The core problem is that for Ganda bills to benefit Californians requires several false things to be true.

The bill would have to be the Legislature’s business. Unfortunately, despite injecting itself everywhere, very little legislation can actually advance our general welfare. Benefiting some at others’ expense is another matter, but such bills deserve destruction, not greasing through.

Only the Legislature must be competent to deal with the issue. Where people can work things out for themselves, no legislation is needed, except repeal of what prevents voluntary private solutions. Those lauded by politicians for their wisdom during campaigns deserve the power to use it in their own affairs.

The problem must be too urgent to wait for ensuing terms. The sponsor must know how to implement an efficient and equitable solution. It must also come as a sudden surprise. But it is laughable to think of our legislators quickly developing real solutions to serious problems unrecognized just weeks before, and still needing to sneak them through.

Gut and amend survives only because it lets urgency insulate legislators from accountability. Capitol power brokers may “need” it for their purposes, but it harms citizens. That is why eliminating Ganda is important and also why all such legislative attempts have been killed. Proposition 54, which the legislature would morph into the “We Can Do Whatever We Want Act” at the last minute, given the chance, deserves support, in order to take such chances away.

Gary M. Galles is a professor of economics at Pepperdine University, a research fellow at the Independent Institute, adjunct scholar at the Ludwig von Mises Institute, and member of the FEE faculty network. His most recent books are Faulty Premises, Faulty Policies (2014) and Lines of Liberty (2016) 

Comments

  1. I just went through the “Voters Guide” and made my decisions. Out of 17 measures I voted “yes” on only three of them, one being 54. I do not understand how anyone cannot be confused by this monstrous ballot. I consider myself half way intelligent with a life long experience on many things but had to tread carefully. What about all of the less experienced or uneducated? Are they going to make the right decisions? Is this what the “activists” and liberals are counting on?
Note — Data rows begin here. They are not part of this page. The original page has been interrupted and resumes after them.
First-principles data

Within r2SCAN+rVV10, C1 Cr5 Ge3 (#193) is found to have a shear modulus of 82 GPa and a Young's modulus of 186 GPa.
The (011) face of orthorhombic potassium sulfocyanate was studied in r2SCAN+rVV10, where its surface energy equals 0.3 J/m².
Within r2SCAN with independent particles and r2SCANh's gap, O47 Se1 Sn8 Ti16 (#8) (gap: own, wavelength: 589, thickness: 500) is found to have a spread of the onset of absorption between polarisations of 0.58 eV, an absorption coefficient at 589 nm of 0.54 per μm, a limiting solar efficiency of a film 500 nm thick of 14.7 % and an electronic permittivity by independent particles of 5.56.
In the lab, Co2TiGe (Fm-3m) shows a Curie temperature of 380 K (L2_1). L21 Co2TiGe (transition: Curie) was studied in r2SCAN linear response, Monte Carlo, where its Curie temperature by linear response equals 681 K.
Ba3 In2 O6 (#139) was studied in r2SCAN+rVV10, where its density equals 6.49 g/cm³, its energy above competing phases equals -20 meV/atom and its cohesive energy equals 5.12 eV/atom.
Ga1 O3 Sc1 (#185) was studied in the study of doping limits (r2SCAN, against HSE06's band edges), where its n-type doping limit below the conduction-band bottom equals 0.21 eV and its p-type doping limit above the valence-band top equals 1.31 eV.
The (20-5) face of Cu3 Hg1 Te2 (#12) was studied in r2SCAN+rVV10, where its work function equals 5.0 eV.
Al7 Ni5 Y1 (#44) was studied in DFT-r2SCAN, where its volume equals 14 Å³ per atom.
Within the study of adsorption in HSE06+D4 (starting from r2SCAN's structures), the (110) surface of LiAlTe2 (I-42d) is found to have an adsorption energy of H by HSE06+D4 of 0.72 eV.
Within DFT-r2SCAN, As1 In1 Pd4 (#62) is found to have a shear modulus of 32 GPa and a Young's modulus of 89 GPa.
As measured, BaTi4O9 (Pmmn) has a density of 4.522 g/cm³ (orthorhombic, calculated from X-ray cell). BT4 (#59) was studied in DFT-r2SCAN, where its density equals 4.50 g/cm³, its energy above competing phases equals 9 meV/atom and its cohesive energy equals 6.68 eV/atom.
Within DFT-HSE06, Ba1 S1 Te2 (#113) is found to have a theoretical band gap of 0.9 eV.
Within DFT-r2SCAN, a chlorine interstitial in C2 Si1 Ta3 (#194) (remark: with the framework broken) is found to have a binding energy of one added Cl atom of -2.28 eV.
The (311) face of Al1 Co1 Mn2 (#216) was studied in DFT-r2SCAN, where its surface energy equals 2.3 J/m².
Within DFT-r2SCAN, HoNiSi (Pnma) (remark: 4f moments left out) is found to have a net moment of 0.0 μB per atom.
Within DFT-r2SCAN, BaPdZn (P63/mmc) is found to have a density of 6.43 g/cm³, an energy above competing phases of -20 meV/atom, a cohesive energy of 3.08 eV/atom and a states at Fermi level of 0.49 per eV per atom.
Within DFT-r2SCAN, H-type lanthanum pyrosilicate (#2) is found to have a theoretical band gap of 5.4 eV.
Within DFT-r2SCAN, TiIrZn (P-3m1) is found to have a shear modulus of 60 GPa and a Young's modulus of 164 GPa.
B6 S1 Ta24 Te47 (#6) (NSP calculation) was studied in r2SCAN+rVV10, where its density equals 8.46 g/cm³, its cohesive energy equals 5.09 eV/atom and its states at Fermi level equals 0.249 per eV per atom.
ordered BiSbTe1.5Se1.5 (#160) was studied in r2SCAN+rVV10, where its density equals 6.86 g/cm³, its energy above competing phases equals 2 meV/atom and its cohesive energy equals 2.92 eV/atom.
CuAl2-type dimanganese boride was studied in DFT-r2SCAN, where its net moment equals 0.0 μB per atom.
Within DFT-r2SCAN, the (101) face of Ag1 Pt4 (#87) is found to have a work function of 5.1 eV.
Within DFT-r2SCAN, the (310) face of Co1 Ir4 (#87) is found to have a work function of 5.3 eV.
Within DFT-r2SCAN, Ba2 Nb5 O9 (#123) is found to have a theoretical band gap of 0.0 eV.
Within DFT-r2SCAN, the (10-1) face of As5 La1 (#11) is found to have a surface energy of 0.4 J/m².
Ca1 H4 K2 (#139) (gap: HSE06, wavelength: 589, thickness: 500) was studied in r2SCAN with independent particles and HSE06's gap, at 589 nm, where its refractive index at 589 nm, if that lies below the direct gap equals 1.66 and its birefringence at 589 nm, if that lies below the direct gap equals 0.016.
Within r2SCAN+rVV10, Ba1 Cu1 Sc1 Te3 (#63) is found to have a bulk modulus of 45 GPa.
The neutral silver vacancy in ordered AgIn0.5Ga0.5S2 (#82) (Ag-rich regime) was studied in DFT-r2SCAN, where its defect formation energy equals 1.1 eV.
Within r2SCAN+rVV10, Ga3 N20 O56 V1 (#5) (remark: the magnetic order is undecided) is found to have a net moment of 0.0 μB per atom.
Within DFT-r2SCAN, Ca2 Ga1 N1 Sn1 (#11) is found to have a bulk modulus of 54 GPa.
Within DFT-r2SCAN, Al1 B2 Ir5 Mg2 (#127) is found to have a bulk modulus of 234 GPa.
Bi2 O1 Y2 (#12) was studied in r2SCAN+rVV10, where its elongation of the equilibrium shape equals 1.09, its flatness of the equilibrium shape equals 1.381, its share of the equilibrium shape on its main form of face equals 24 %, its mean surface energy of the equilibrium shape equals 0.78 J/m², its formation energy of a 5 nm particle equals -1.691 eV per atom and its sphericity of the equilibrium shape equals 0.90.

  2. Forgot to complete my name.

  3. I’d like more than 72 hours. I’d like a FULL 5 DAY WORK WEEK, posted online for the public to read and time for public response.

  4. It would be a start to a return to normalcy, and sanity.
    Returning to a part-time legislature would be next, with the requirement that all budget matters be handled in even-numbered years (election years – and moving to a two-year budgetary cycle) so that the legislators have to face their constituents with the spending fresh in the voters minds.